The reason is that the underlying matrices are rank deficient and the calculation gets numerically unstable to impossible, if you don't vary all kinds of degrees of freedom in the motion. Just changing one axis is not enough. If you look at 3D reconstruction image sequences from around 2000, you get motion sick from looking at them, because they made sure to always also vary rotation and translation in more than one direction. One video with some explanations I found:

https://youtu.be/AQfRdr_gZ8g


This sounds correct to me and aligns with a lot of other results from my experiments. I thank you for the insight.

The only think I'll add is that it can't be an impossible task, because I can look at the same sequence of images and get a pretty good understanding of the 3D topography. That said, some things DON'T come through very well, like slopes so I think starting with priors that contain the gimbal position in addition to the GPS-derived location would really help pick up slopes, if that information were actually included in the pipeline.

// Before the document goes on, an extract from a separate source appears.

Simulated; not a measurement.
{"formula": "Cs2TbHoS4", "space_group": "P-3m1", "property": "band gap", "method": {"name": "HSE06, without phonons or spin–orbit coupling", "program": "our DFT code", "known_error": "In our tests on six semiconductors with 4f electrons in the core, HSE06's gap was narrower than the measured one, mostly an edge of absorption, by 0.35 eV on average and by up to 0.6."}, "notes": ["Real 4f levels can lie within the gap, and absorb light below it.", "The remaining notes are on the crystal's structure and ground state.", "Tb and Ho are calculated as trivalent, with their 4f electrons held in the core, so those moments and levels are left out. Their PAW files are pslibrary's, regenerated with an added f projector that was set by agreement with VASP."], "structure": {"cell": {"a": 4.052, "c": 16.009}, "sites": [["Cs", "2d", "1/3", "2/3", 0.2509], ["Tb", "1a", 0, 0, 0], ["Ho", "1b", 0, 0, 0.5], ["S", "2d", "1/3", "2/3", 0.5907], ["S", "2d", "1/3", "2/3", 0.9074]], "relaxed_in": "r²SCAN+rVV10", "starting_structure": "a calculated one from the Open Quantum Materials Database"}, "values": {"band_gap_eV": 3.06, "gap_type": "indirect", "valence_top_at": "Γ", "conduction_bottom_at": "M", "least_direct_gap_eV": 3.72, "least_direct_gap_at": "M"}, "ground_state": {"method": "r²SCAN+rVV10", "program": "our DFT code", "energy_above_hull_meV_per_atom": 0, "band_gap_eV": 2.48, "magnetic_order_without_4f_moments": "none"}, "run_times": {"this_property": ["Our DFT code, HSE06 single point (8 atoms, 72 k-points): 52 s on 16 vCPUs (Intel Xeon)."]}}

As advanced as it all is right now, computer vision still has a long way to go I think, with some very fruitful ideas yet to be implemented.

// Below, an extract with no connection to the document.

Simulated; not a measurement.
{"formula": "Ba2LaMoO6", "space_group": "P2_1/c", "property": "a calculation that gave no result", "of": {"calculation": "magnetocrystalline anisotropy", "settings": {"functional": "r2SCAN", "self-consistent": false}}, "method": {"name": "magnetocrystalline anisotropy, for the crystal as relaxed in r²SCAN+U (U = 2.7 eV on Mo)", "program": "dft"}, "notes": ["The remaining notes are on the crystal's structure and ground state.", "The gap in r²SCAN+U may be too narrow, but a U on Mo or W can also open a gap in a crystal that is really a metal.", "r²SCAN+U can choose the wrong magnetic order, or give one to a crystal that really has none.", "A U can give moments to a compound with one d electron that really has none, as it does the metal SrVO₃, and VO₂, whose ions really pair."], "structure": {"cell": {"a": 6.107, "b": 6.054, "c": 10.586, "beta": 125.17}, "sites": [["Ba", "4e", 0.2518, 0.0155, 0.7494], ["La", "2a", 0, 0, 0], ["Mo", "2d", 0.5, 0, 0.5], ["O", "4e", 0.2113, 0.0076, 0.2703], ["O", "4e", 0.2775, 0.7065, 0.032], ["O", "4e", 0.3361, 0.246, 0.5307]], "relaxed_in": "r²SCAN+U (U = 2.7 eV on Mo)", "starting_structure": "a calculated one from the Alexandria database"}, "ground_state": {"method": "r²SCAN+U", "program": "dft", "energy_above_hull_meV_per_atom": 19, "magnetic_order": "ferromagnetic"}, "notes_on_the_results": {"notes": ["The anisotropy is not settled, since r²SCAN loses the gap that the crystal has in its ground state; and since the spins' response to spin–orbit coupling could not be solved in second variation. The finest k-mesh has 108 points, with a smearing of 0.1 eV."]}, "run_times": {"this_calculation": ["r²SCAN single point with force-theorem magnetic anisotropy, stopped by an error (20 atoms, 75 k-points, spin-polarised): 54 s on 16 vCPUs (AMD EPYC).", "r²SCAN single point, 2 runs (20 atoms, spin-polarised): 30 s (75 k-points) and 32 s (108 k-points) on 16 vCPUs (AMD EPYC).", "pymatgen, Ewald sums of magnetic dipoles: 1 s on 4 vCPUs (Intel Xeon).", "Together these used 31 vCPU-minutes."]}}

I think that is the strength of the deep learning methods that have been thrown at the problem in the meantime. They learn to pick a reasonable choice out of the null space by looking at the scene. Only good if the assumptions encoded into the network actually hold though. Kind of applies to us deep human networks as well. That's why optical illusions are fun to see.


> But moving in a line, no matter how much overlap of the features you get, just doesn't work that well, and I do not understand why.

How far apart were the photos taken? I think OpenDroneMap needs lots of overlap with drone photos, and even more with spherical photos to extract features well.

I haven't experimented with a non-360 degree camera - the benefit of a 360 degree camera is you effectively double the photos you get (front/back). Cycling or walking also ensures huge overlap.


When you said 360 camera, I had forgotten about the el cheapo versions with only 2 lenses. I'm used to 8-16 lens setups doing live action 360 VR video. It's been years now since I was involved in that, but the 16 camera system was the one from Google, and because of the extreme overlap, every object was visible in at least 4 lenses at any time. Because of this, it was some of the most compelling 3D available at the time. Funny, with 16 cameras each with their own microSD card that had to be data managed (puke), we felt it wasn't enough as it only produced a cylindrical output and not a full sphere. So, like the glutton for punishment fools we were, we mounted an additional 6 cameras to the rig to capture the zenith/nadir and would stitch/composite into the final.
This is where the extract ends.